Monday, March 20, 2006

karur kcp packing...more info

Karur KCP Packaging is basically an integrated packaging company. This company manufactures paper bag and polypropylene bags. They have fully integrated operations, which means that they manufacture extensible sack kraft paper which is used for making paper bags. They have got four units in all. Two units are located in Pondicherry and two are located in Karur district of Tamil Nadu.
This company is going in for a FCCB issue right now. The proceeds of the FCCB issue will be utilized for taking over another paper unit, which is located in Pondicherry, for capital expansion. Since this company mainly caters to the cement industry, there is a structural change that is happening there. We are seeing consolidation happening in the cement industry now and with the entry of companies like Lafarge and Holcim into the Indian market, I believe there is going to be an increased strength towards the use of more paper bags in the Indian market. In India we only use polypropylene and a very small percentage of paper bags. With their entry, there is gong to be a shift in the use of paper bags and this company being the only manufacturer of extensible sack kraft paper and one of the largest converters of sack kraft papers into paper bags, is going to be the biggest beneficiary of the changing trend.
Besides the opportunity, which is available to the company, it has been performing well too. For the first nine months of the current financial year, they have done a turnover close to Rs 160 crore and they have done a profit of around Rs 6 crore. For the full year, we expect the company to do a turnover of close to Rs 225- Rs 240 crore and a profit close to Rs 8-Rs 9 crore, which means an EPS of Rs 8-Rs 9. At the current price, the stock is discounted at about 10 times and given the potential opportunity for the company and the fact that they are the largest manufacturers of paper bags in India, the opportunities can be good.

○ ○ ○

> **WORK TO COMPLETE**:
- A) Using the text on Karur KCP Packaging, answer these:
(i) What kinds of bags does the company manufacture?
(ii) Which industry does it mainly cater to?
(iii) About how much profit did it make in the first nine months of the current financial year?
- B) Does each statement below agree with the text on Karur KCP Packaging? Reply yes or no to each and quote the exact words that decide it.
(i) All of the company's units are in Pondicherry.
(ii) The paper unit to be taken over is in Pondicherry.
(iii) The stock is discounted at about 20 times at the current price.

> **INFORMATION SHOWN**:
○ ○ ○

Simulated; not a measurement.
{"formula": "NbSe2", "space_group": "P-3m1", "property": "orbital make-up of the electronic states", "method": {"name": "r²SCAN+rVV10, with Löwdin's projections of the states", "program": "our DFT code", "known_error": "In our tests on 61 crystals, our DFT code and VASP agreed within 0.05 eV on a centre and 1 point on a share nine times in ten, but another choice of orbitals often changes a share by 10 to 60% of itself, and typically moves a centre by 0.1 eV, or by 0.3 for an early metal's d and 0.7 for a metal's p."}, "notes": ["Our DFT code projects the states on free atoms' orbitals, made orthogonal by Löwdin's method, and our own script averages over energy, so counts and shares are approximate.", "A shell's centre is the mean energy of the middle 80% of its filled states, over all its element's atoms, and its marks are the means around their 10% and 90% points. Its count includes its share of the bonds, so a formally empty shell has one too.", "Energies are from the Fermi level, and states are counted down to −17 eV. A shell may have gaps between its marks, so its centre is a mean and needn't be a level. Weight in a distant band can pull a mark far out, and the centre too.", "Densities of states are of both spins, and are converged to about 5%, except beside narrow peaks and in dips. Those at the Fermi level are averaged over about 0.1 eV, so beside a steep edge they take in its tail.", "The rest of the states lies in shells that aren't named, such as most elements' outer s, or in no orbital, as between the atoms. Most metals' empty p shells aren't projected on, so their neighbours' counts and shares take in part of that weight.", "These states are calculated without spin–orbit coupling, which would split Se 4p."], "structure": {"cell": {"a": 3.486, "c": 6.28}, "sites": [["Nb", "1a", 0, 0, 0], ["Se", "2d", "1/3", "2/3", 0.2626]], "relaxed_in": "r²SCAN+rVV10", "starting_structure": "a calculated one from the Materials Project"}, "values": {"filled_shells": {"Nb 4d": {"electrons_per_atom": 4.1, "centre_eV": null, "lower_mark_eV": null, "upper_mark_eV": -0.4}, "Se 4p": {"electrons_per_atom": 4.3, "centre_eV": -3.5, "lower_mark_eV": -5.4, "upper_mark_eV": -1.5}}, "states_at_the_fermi_level_per_eV_per_atom": 0.6, "mean_states_per_eV_per_atom_in_ranges_from_the_fermi_level": {"−1.5 to 0 eV": 0.36, "−0.3 to 0 eV": 0.53, "0 to 0.3 eV": 0.64, "0 to 1.5 eV": 0.6}, "shares_at_the_fermi_level_percent": {"Nb 4d": 71, "Se 4p": 26, "the rest": 3}, "states_at_the_fermi_level_per_eV_per_atom_of_its_element": {"Nb 4d": 1.26, "Se 4p": 0.23}}, "ground_state": {"method": "r²SCAN+rVV10", "program": "our DFT code", "energy_above_hull_meV_per_atom": 46, "magnetic_order": "none"}, "notes_on_the_results": {"notes": ["Part of Nb 4d lies far down, among the s bands, which pull its lower mark down to −8.6 eV, and can pull its centre too, which comes out at −3.31 eV, so neither is given as a value.", "Within 1.5 eV of the Fermi level the density of states, per eV and atom and averaged over about 0.1 eV, is highest (0.89) at the upper end of that range. Within 1.5 eV of the Fermi level it is lowest (0.23) at −1.10 eV.", "The remaining notes are on the crystal's structure and ground state.", "The crystal lies 46 meV per atom above another structure of this formula, a measured one (COD 1539310) in space group P6_3/mmc."]}, "run_times": {"this_property": ["Our DFT code, r²SCAN+rVV10 single point with density of states (3 atoms, 864 k-points, 5,324-point k-mesh for the density of states): 15 s on 4 vCPUs (AMD EPYC)."]}}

○ ○ ○

> **EXPECTED OUTPUTS**:
- A)
(i) Paper bags and polypropylene bags.
(ii) The cement industry.
(iii) Around Rs 6 crore.

- B)
(i) No: "Two units are located in Pondicherry and two are located in Karur district of Tamil Nadu."
(ii) Yes: "taking over another paper unit, which is located in Pondicherry"
(iii) No: "At the current price, the stock is discounted at about 10 times"